#### PROBLEM DESCRIPTION:
List every column name that appears in the SQL queries of the forum post on duplicate rows below. Give each name once, in the order in which it first occurs in those queries.

#### TEXT SECTION:
How to get rid of dups...

Started by Jeremy Cowgarover 23 years ago2 messagesgeneral

Jump to latest

Jeremy Cowgar

develop@cowgar.com

over 23 years ago

I need to get rid of all rows that have dups in the columns
tpa,pun,grn,claim ... i.e.

1--- 001 001 001 00-000001 John Doe
2--- 001 001 001 00-000001 Jane Doe
3--- 001 002 001 00-000001 John Doe

1 and 2 would be dups, 1 and 3 are diff records, 2 and 3 are diff
records.

I tried this as a test:

select count(claimid), tpa, pun, grn, claim FROM claim_import GROUP BY
tpa, pun, grn, claim HAVING count(claimid) > 1;
26 rows returned.

then

select distinct on (tpa,pun,grn,claim) count(claimid), tpa, pun, grn,
claim FROM claim_import GROUP BY tpa, pun, grn, claim HAVING
count(claimid) > 1;

and still had 26 rows returned. not sure how that can happen.

#### SUPPLIED ENTRIES:
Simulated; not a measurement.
{"formula": "Y6TeO12", "space_group": "R-3", "property": "point defect", "of": {"defect": "C on O's site", "site": ["O", "18f", 0.0408, 0.185, 0.8888]}, "method": {"name": "HSE06 supercell at one k-point, with the atoms held where r²SCAN left them after a search in PBEsol, and corrected for its size", "program": "VASP 6.6.1, with our DFT code for the band gap and the permittivities, and pydefect 0.10.1 for the correction", "known_error": "Only two deep acceptors' levels were checked, which were 0.06 and 0.13 eV deeper than measured."}, "notes": ["VASP then ran HSE06 on seven of the defect's structures and on the perfect cell, with the atoms held. Those are the states that were stable in r²SCAN or might become so, and the hybrid hasn't tested any other charge. The valence-band top is the perfect cell's highest level, moved by r²SCAN's step from its k-point to the true top, and the gap of 4.7 eV is HSE06's by our DFT code. These values leave out spin–orbit coupling, which hardly changes the ground state's gap.", "The remaining notes are on the crystal's structure and ground state.", "The gap in r²SCAN is typically 20 to 30% too narrow, by our tests."], "caution": "Some of these results are doubtful; see the notes after them.", "structure": {"cell": {"a": 9.784, "c": 9.333}, "sites": [["Y", "18f", 0.0415, 0.2532, 0.6441], ["Te", "3a", 0, 0, 0], ["O", "18f", 0.0318, 0.2241, 0.4011], ["O", "18f", 0.0408, 0.185, 0.8888]], "relaxed_in": "r²SCAN", "starting_structure": "a calculated one from the Materials Project"}, "values": {"host_band_gap_eV": 4.75, "stable_charges": null, "transition_levels": [{"charges": "+4/+3", "above_valence_band_eV": 1.84, "below_conduction_band_eV": 2.91}, {"charges": "+3/+1", "above_valence_band_eV": null, "below_conduction_band_eV": null}, {"charges": "+1/0", "above_valence_band_eV": 3.01, "below_conduction_band_eV": 1.74}, {"charges": "0/-2", "above_valence_band_eV": null, "below_conduction_band_eV": null}]}, "ground_state": {"method": "r²SCAN", "program": "our DFT code", "energy_above_hull_meV_per_atom": 0, "magnetic_order": "none"}, "notes_on_the_results": {"notes": ["Charges from +4 to −2 were calculated, in a supercell of 76 atoms whose images lie 9.8 Å apart. There, at one mean-value k-point, away from Γ, VASP relaxed 25 defect structures with PBEsol, and then, with r²SCAN, the best at each charge that the defect held. A relaxation stops, often at its first step in the second functional, once it is predicted to gain under 4 meV more in the first or 8 meV in the second, and that gain is counted. One that runs out of steps may have up to 50 meV left. The size correction (after Kumagai and Oba) uses a static permittivity of 13.5 to 14.3 by axis. Of two sites it is on the one that is lowest at a charge of −2, by 2.74 eV in PBEsol. Its other charges were started only there, and on another site its levels may differ.", "The study in r²SCAN has these doubts. At a charge of −2, but for the move of the conduction-band bottom to HSE06's, electrons are bound hardly more deeply than in the perfect crystal, if at all, and may lie on the host. So that charge isn't counted. The closed shell at a charge of +2 came out unstable beside a stable open one, from whose structure it wasn't started. So a lower form or spin of it may have been missed, and its energy and levels aren't settled. That charge may be the lowest in mid-gap, so the energy there isn't settled. Whether a charge more negative than 0 is stable isn't known, since that turns on an energy that this method can't give. The hybrid ran only on its structures, so a level beside a charge of +2 and −2 isn't settled here either.", "As the Fermi level rises through the gap, the defect's charge seems to go from +4 to +3, then +1, then 0, then −2. (+4/+3) lies 1.84 eV above the valence-band top and 2.91 eV below the conduction-band bottom. (+3/+1) isn't settled, and came out 2.54 eV above the valence-band top and 2.21 eV below the conduction-band bottom. It takes more than one electron at once (negative U), and there the charge +2 lies 0.61 eV higher. (+1/0) lies 3.01 eV above the valence-band top and 1.74 eV below the conduction-band bottom. (0/−2) isn't settled, and came out 3.44 eV above the valence-band top and 1.31 eV below the conduction-band bottom. It takes more than one electron at once (negative U), and there the charge −1 lies 0.38 eV higher.", "Counting from the valence-band top, the study from r²SCAN's energies, in the same gap, has (+4/+3) at 1.68 eV; (+3/+1) at 2.48 eV; (+1/0) at 3.00 eV; (0/−2) at 3.53 eV. Not all of that study's levels are settled.", "At a charge of −2, it has 2 O at 1.41 Å, 1 Te at 2.13 Å and 2 Y at 2.61 to 2.71 Å, where O had 1 Te at 1.95 Å and 3 Y at 2.38 to 2.66 Å (of which 1 Y is now 3.95 Å away), and lies 1.4 Å off the site, and one Te atom has moved 1.0 Å off its site. At a charge of 0, it has 2 O at 1.37 to 1.40 Å, 1 Te at 2.13 Å and 2 Y at 2.60 to 2.72 Å, where O had 1 Te at 1.95 Å and 3 Y at 2.38 to 2.66 Å (of which 1 Y is now 4.00 Å away), and lies 1.5 Å off the site, and one Te atom has moved 1.0 Å off its site. At a charge of +1, with one unpaired electron and 64% of the atoms' spin on one C and two O, it has 2 O at 1.30 Å and 1 Te at 2.10 Å, where O had 1 Te at 1.95 Å and 3 Y at 2.38 to 2.66 Å (of which 3 Y are now 2.86 to 4.22 Å away), and lies 1.7 Å off the site, and one Te atom has moved 1.0 Å off its site. At a charge of +3, with one unpaired electron and 50% of the atoms' spin on one C, it has 3 O at 1.36 Å, where O had 1 Te at 1.95 Å and 3 Y at 2.38 to 2.66 Å (of which 3 Y are now 3.01 to 5.25 Å away and 1 Te is now 2.78 Å away), and lies 2.8 Å off the site, and one O atom has moved 0.7 Å towards the defect's site. At a charge of +4, it has 3 O at 1.28 to 1.32 Å and 1 Y at 2.82 Å, where O had 1 Te at 1.95 Å and 3 Y at 2.38 to 2.66 Å (of which 2 Y are now 2.85 to 4.67 Å away and 1 Te is now 2.65 Å away), and lies 2.2 Å off the site, and one O atom has moved 1.2 Å towards the defect's site.", "At a charge of +3, HSE06 leaves a force of 1.0 eV/Å, net of any in the perfect cell, on an atom, so that state might gain up to some tenths of an eV by relaxing.", "No charge more positive than +4 was calculated, though it may reach one, so a level may be missing. At a charge of +3 and +4 it has moved so far that it is really an interstitial beside a vacancy. Only the nearest neighbours are listed, so longer bonds may be left out.", "HSE06 often makes so wide a gap too narrow, by a few tenths of an eV or, in the widest, by over 2 eV, so levels may lie further from one edge or both than is given, and one just inside the true gap may be missed."]}, "run_times": {"this_property": ["Our DFT code, r²SCAN single point (19 atoms, 54 k-points): 10 s on 4 vCPUs (AMD EPYC).", "Our DFT code, HSE06 single point with band energies (19 atoms, 3×3×3 k-mesh, bands at 1 k-point): 40 s on 16 vCPUs (AMD EPYC).", "Our DFT code, r²SCAN single point with band energies (19 atoms, 100 k-points, bands at 4 k-points): 16 s on 4 vCPUs (AMD EPYC).", "Our DFT code, r²SCAN DFPT Γ-point phonons, permittivity and Born charges with their ground state (19 atoms, 54 k-points, further k-points of its own for the field's response): 41 s on 16 vCPUs (AMD EPYC).", "pydefect, finite-size charge corrections, 32 runs: 2 to 3 s each on 4 vCPUs (AMD EPYC), summing to 78 s.", "Its runs, timed or not, include those on the perfect crystal, and the semilocal search for the defect's structures."]}}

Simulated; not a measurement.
{"formula": "Ag2BeSnS4", "space_group": "I-4", "property": "Raman spectrum", "method": {"name": "harmonic modes at Γ, from force constants, Born charges and Raman tensors by perturbation theory in r²SCAN, with Placzek's formula for a powder's areas at 532 nm and 300 K, off resonance", "program": "The DFT code, with our own scripts for the modes, their symmetries and their areas", "known_error": "In our tests on 40 insulators, half of 110 measured Raman lines were met within 1.4%, and nine in ten within 7%; the line of largest area was the one that is measured strongest in 8 of 10 crystals (whose spectra we took from memory), and no efficiency was set against a measured one."}, "notes": ["Strongest means of largest area. Widths aren't calculated, and a narrow line may stand taller.", "Only a few kinds of bond are examined in naming a mode's motion, so it may also stretch others.", "The values leave out spin–orbit coupling.", "The remaining notes are on the crystal's structure and ground state.", "r²SCAN puts Cu's and Ag's filled d levels too high, so such a compound's gap is typically 0.6 to 1.1 eV too narrow, and can close."], "caution": "Some of these results are doubtful; see the notes after them.", "values": {"lines_allowed_by_symmetry": 15, "strongest_line_cm-1": 341, "strongest_line_percent_of_area": 43, "strongest_line_efficiency_1e-9_per_cm_per_sr": 7400, "total_efficiency_1e-9_per_cm_per_sr": 17000, "lines": [{"frequency_cm-1": 36, "symmetry": "E", "area_percent_of_strongest": null, "kinetic_energy_and_motion": "Ag 82%"}, {"frequency_cm-1": 56, "symmetry": "B", "area_percent_of_strongest": "<1", "kinetic_energy_and_motion": "Ag 95%"}, {"frequency_cm-1": 66, "symmetry": "B", "area_percent_of_strongest": 6, "kinetic_energy_and_motion": "Ag 48%, Sn 38%"}, {"frequency_cm-1": 97, "symmetry": "E", "area_percent_of_strongest": 8, "kinetic_energy_and_motion": "Ag 48%, Sn 38%"}, {"frequency_cm-1": 186, "symmetry": "E", "area_percent_of_strongest": 34, "kinetic_energy_and_motion": "S 65%; stretches Ag–S"}, {"frequency_cm-1": 196, "symmetry": "B", "area_percent_of_strongest": 10, "kinetic_energy_and_motion": "S 73%, Sn 18%; stretches Ag–S"}, {"frequency_cm-1": 224, "symmetry": "E", "area_percent_of_strongest": 4, "kinetic_energy_and_motion": "S 85%; stretches Ag–S"}, {"frequency_cm-1": 241, "symmetry": "A", "area_percent_of_strongest": 2, "kinetic_energy_and_motion": "S 100%; bends BeS₄ groups"}, {"frequency_cm-1": 258, "symmetry": "B", "area_percent_of_strongest": 3, "kinetic_energy_and_motion": "S 87%; bends BeS₄ groups"}, {"frequency_cm-1": 282, "symmetry": "A", "area_percent_of_strongest": 43, "kinetic_energy_and_motion": "S 100%; stretches Ag–S"}, {"frequency_cm-1": 341, "symmetry": "A", "area_percent_of_strongest": 100, "kinetic_energy_and_motion": "S 100%; stretches Be–S symmetrically"}, {"frequency_cm-1": 344, "symmetry": "E", "area_percent_of_strongest": 12, "kinetic_energy_and_motion": "S 83%, Sn 17%; stretches Sn–S"}, {"frequency_cm-1": 347, "symmetry": "B", "area_percent_of_strongest": 6, "kinetic_energy_and_motion": "S 82%, Sn 17%; bends BeS₄ groups"}, {"frequency_cm-1": 471, "symmetry": "B", "area_percent_of_strongest": "<1", "kinetic_energy_and_motion": "Be 85%; stretches Be–S antisymmetrically"}, {"frequency_cm-1": 505, "symmetry": "E", "area_percent_of_strongest": "<1", "kinetic_energy_and_motion": "Be 86%; stretches Be–S antisymmetrically"}], "optical_modes_by_where_symmetry_allows_them": {"Raman": "3A", "Raman and infrared": "6B + 6E"}, "mean_electronic_permittivity": 6.66}, "structure": {"cell": {"a": 5.734, "c": 10.32}, "sites": [["Ag", "2a", 0, 0, 0], ["Ag", "2c", 0, 0.5, 0.25], ["Be", "2b", 0, 0, 0.5], ["Sn", "2d", 0, 0.5, 0.75], ["S", "8g", 0.2079, 0.2273, 0.6133]], "relaxed_in": "r²SCAN", "starting_structure": "a calculated one from the Alexandria database"}, "ground_state": {"method": "r²SCAN", "program": "dft", "energy_above_hull_meV_per_atom": 2, "magnetic_order": "none"}, "notes_on_the_results": {"notes": ["Its lines under 50 cm⁻¹ aren't counted among the strongest, in the shares or in the efficiencies. They lie close to the laser's own line, and their areas go nearly as the inverse square of an unsure frequency. As calculated, and in percent of the strongest line above 50 cm⁻¹, the area is under 1 at 36 cm⁻¹.", "In the vibration at 341 cm⁻¹, with the largest move of an atom taken as 0.1 Å, the first-order changes of length include +0.08 Å for Be–S (2.12 Å long) and −0.09 Å for Sn–S (2.42 Å long).", "With a least direct gap of only 1.41 eV in r²SCAN, the Raman strengths are rough, and in our test a gap of 1.2 eV gave ZnO the wrong strongest line. They grow fast as a gap narrows, so any error in the gap shows in them, and a laser of 2.33 eV that is near the real gap, or above it, gives other strengths, by resonance.", "Polar modes are given at their transverse frequencies, with only the Raman area that is scattered within about 15 cm⁻¹ of those. Their longitudinal and oblique waves scatter at other frequencies, up to 532 cm⁻¹, and are left out of the lines, the total and the shares.", "A separate calculation of its harmonic spectrum, by frozen waves, found no imaginary mode at its own wavevectors."]}, "run_times": {"this_property": ["r²SCAN DFPT Γ-point phonons, permittivity and Born charges with their ground state (8 atoms, 128 k-points, further k-points of its own for the field's response): 47 s on 16 vCPUs (AMD EPYC).", "r²SCAN DFPT Raman tensors and χ⁽²⁾ with their ground state (8 atoms, 4×4×4 k-mesh, 7×7×7 k-mesh for the density and further k-points of its own for the field's response): 4.3 min on 16 vCPUs (AMD EPYC).", "Together these used 82 vCPU-minutes."]}}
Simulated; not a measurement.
{"formula": "Ti6RuSb2", "space_group": "P-62m", "property": "relaxed structure and formation energy", "method": {"name": "r²SCAN", "program": "dft", "known_error": "On compounds other than oxides and halides in our tests, it missed measured formation enthalpies by 0.06 eV per atom and volumes by 1.6% on average. Its competing phases and elements may have used any of our builds. Put on one zero, their energies agreed within 0.13 meV per atom in nine of ten, but about one magnetic run in fifty ended in another state."}, "notes": ["A learned potential took the relaxation's first steps, and DFT finished it. No distortion of lower symmetry was looked for, except any that an order of spins or orbitals brings, so the crystal may be unstable against one.", "The values with spin–orbit coupling rest on a further run, with no atom moved and the spins started along c. All the others leave it out.", "The hull is built from a list of measured and predicted phases of these elements, in the same method. Most of those were relaxed by a learned potential and then loosely by DFT, which in a few left the potential's cell as it was.", "In our tests the cohesive energies of 22 transition metals missed by 0.4 eV per atom on average, and a compound carries its elements' errors in proportion.", "The states at the Fermi level are averaged over about 0.1 eV.", "A label such as Ti1 counts that element's sites, in the structure's order.", "The formation energy is relative to ω-Ti (lower in r²SCAN than its usual form), hcp Ru and rhombohedral Sb.", "Our list of phases has no other structure of this formula, so none was compared."], "caution": "Some of these results are doubtful; see the notes after them.", "values": {"formation_energy_eV_per_atom": -0.475, "energy_above_hull_meV_per_atom": 92, "cohesive_energy_eV_per_atom": 4.86, "band_gap_eV": 0.0, "states_at_fermi_level_per_eV_per_atom": 0.81, "unenhanced_sommerfeld_coefficient_mJ_per_K2_per_mol_of_atoms": 1.9, "density_g_per_cm3": 6.52, "volume_Å3_per_atom": 17.88, "magnetic_order": "antiferromagnetic", "kind_of_order_is_decided_in_this_method": false, "net_moment_μB_per_formula_unit": 0.0, "formation_energy_with_spin_orbit_eV_per_atom": -0.474, "band_gap_with_spin_orbit_eV": 0.0, "states_at_fermi_level_with_spin_orbit_per_eV_per_atom": 0.81, "dimensions_of_bonding": 3, "is_polar": false, "nearest_neighbours_Å": {"Ti–Ru": 2.5, "Ti–Sb": 2.83}, "neighbours": {"Ti1": "4 Sb at 2.84 Å, 1 Ru at 2.92 Å and 8 Ti (4 at 3.07, 2 at 3.13 and 2 at 3.41 Å)", "Ti2": "2 Ru at 2.50 Å (86° apart), 2 Sb at 2.83 Å and 10 Ti at 3.07 to 3.41 Å", "Ru": "9 Ti (6 at 2.50 and 3 at 2.92 Å)", "Sb": "9 Ti (3 at 2.83 and 6 at 2.84 Å)"}, "shortest_distances_of_other_pairs_Å": {"Ru–Ru": 3.41, "Sb–Sb": 3.41}, "lowest_mixture_of_other_formulas": [{"formula": "Ti3Sb", "space_group": "Pm-3n", "share_of_atoms": 0.444, "formation_energy_eV_per_atom": -0.444, "structure_is_from": "the Materials Project"}, {"formula": "Ti2Sb", "space_group": "Cmce", "share_of_atoms": 0.333, "formation_energy_eV_per_atom": -0.551, "structure_is_from": "our own calculations"}, {"formula": "TiRu", "space_group": "Pm-3m", "share_of_atoms": 0.222, "formation_energy_eV_per_atom": -0.839, "structure_is_from": "the Materials Project"}], "energy_above_that_mixture_meV_per_atom": 92}, "structure": {"cell": {"a": 7.386, "c": 3.407}, "sites": [["Ti", "3f", 0.3959, 0, 0], ["Ti", "3g", 0.7515, 0, 0.5], ["Ru", "1a", 0, 0, 0], ["Sb", "2d", "1/3", "2/3", 0.5]], "relaxed_in": "r²SCAN", "before_relaxation": {"source": "a calculated one from the Open Quantum Materials Database", "space_group": "P-62m", "cell": {"a": 7.413, "c": 3.385}, "sites": [["Ti", "3f", 0.3931, 0, 0], ["Ti", "3g", 0.7507, 0, 0.5], ["Ru", "1a", 0, 0, 0], ["Sb", "2d", "1/3", "2/3", 0.5]]}}, "notes_on_the_results": {"notes": ["The magnetic order is undecided, since the lowest states are too close to rank with confidence. DFT often gives a metal weak moments that the real one lacks, so this one's may not be real."]}, "run_times": {"relaxation_and_ground_state": ["The learned potential PET-MAD, first guess at the structure, which DFT may not use (9 atoms): 17 s on 4 vCPUs (Intel Xeon).", "r²SCAN single point, 10 runs (9 atoms): from 11 s (324 k-points, light settings) to 34 s (324 k-points, spin-polarised, light settings) on 4 vCPUs (AMD EPYC), summing to 3.7 min.", "r²SCAN single point, 5 runs (18 atoms, spin-polarised): from 20 s (162 k-points, light settings) to 83 s (392 k-points) on 16 vCPUs (AMD EPYC), summing to 3.5 min.", "r²SCAN relaxation (9 atoms, 275 k-points, 6 steps): 24 s on 4 vCPUs (AMD EPYC).", "r²SCAN relaxation, 2 runs: 10 s (9 atoms, 784 k-points, 5 steps) and 2.7 min (18 atoms, 392 k-points, spin-polarised, 6 steps) on 16 vCPUs (AMD EPYC).", "r²SCAN single point with band energies (18 atoms, 392 k-points, bands at 136 k-points, spin-polarised): 2.4 min on 16 vCPUs (AMD EPYC).", "r²SCAN single point with density of states (18 atoms, 64 k-points, 512-point k-mesh for the density of states, spin-polarised): 46 s on 16 vCPUs (AMD EPYC).", "r²SCAN+SOC single point with density of states (18 atoms, 64 k-points, 512-point k-mesh for the density of states): 97 s on 16 vCPUs (AMD EPYC).", "Together these used 3.3 vCPU-hours."]}}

#### WRITTEN REPLY:
claimid, tpa, pun, grn, claim